By Andrew Warshaw
March 11 – As if Brazil’s World Cup organisers didn’t have enough problems on their plate delivering the infrastructure in time for the June kick-off, the country’s president Dilma Rousseff has now come out and expressed her concern about racism in football after a spate of incidents involving players and officials. In comments posted on Twitter, Rousseff lent her support to former Brazil international midfielder Marcos Arouca da Silva, who was subject to monkey chants while playing for Santos against Mogi Mirim last week.
“It’s unacceptable that Brazil, the country with the largest black population outside of Africa, has racism issues,” Rousseff said.

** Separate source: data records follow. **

# Simulated properties of Cs3ReS3F, polymorph S3 (part 1 of 2)

The nominal charges in Cs3ReS3F are Cs +1, Re +4, S -2 and F -1. A structure search gave the polymorphs and their orderings their names. “The learned potential” is the interatomic potential of that search. PET-MAD and PET-OMat are open learned potentials, and are named wherever they're used. Our DFT code, like VASP, is a plane-wave DFT code. These logs supplement a report on the compound, whose other calculations supply the inputs that aren't derived here.

S3, an ordered state, as relaxed in r²SCAN+rVV10 with no U, in fractional coordinates:
Cm; a 15.616, b 7.893, c 8.015, α 90.0, β 102.9, γ 90.0
Cs 2a 0.376 0.000 0.457
Cs 2a 0.388 0.500 0.538
Cs 2a 0.163 0.000 0.077
Cs 2a 0.224 0.500 0.083
Cs 2a 0.152 0.500 0.520
Cs 2a 0.143 0.000 0.532
Re 4b 0.447 0.148 0.952
S 4b 0.039 0.284 0.789
S 4b 0.311 0.215 0.832
S 4b 0.494 0.768 0.219
F 4b 0.241 0.250 0.360
Cs has 6 or 8 S/F at 2.86–3.95 Å; Re has 3 S at 2.20 Å; Re–Re contacts of 2.34 Å.
By those neighbours, the Cs polyhedra share corners, edges and faces with one another and form a three-dimensional network; no two Re share an anion. All the bonds between cations and anions together form a three-dimensional network.

A calculation below may use another cell or other axes, or relax the structure again.

## Magnetism of Cs3ReS3F, polymorph S3

The report has this polymorph's magnetic study, which fixed its Hubbard U as follows.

The player himself did not hear the comments but said in a statement: “It’s lamentable and unacceptable that there is still room for this kind of thing today. I sincerely hope cases like this will be severely punished because until that happens nothing is going to change. Impunity and the connivance of authorities with the people who do this kind of thing are every bit as serious as the acts themselves.”
The incident came a day after racist chants were directed at referee Marcio Chagas da Silva during the Rio de Janeiro state championship match between Esportivo and Veranopolis. Bananas were reportedly also left on top of his car and placed in its exhaust pipe.
Rousseff pledged to make sure a clear anti-racism message becomes a theme of the World Cup. “We are going to take on racism,” she said. “We have agreed with the United Nations and FIFA that this will be a World Cup against racism.”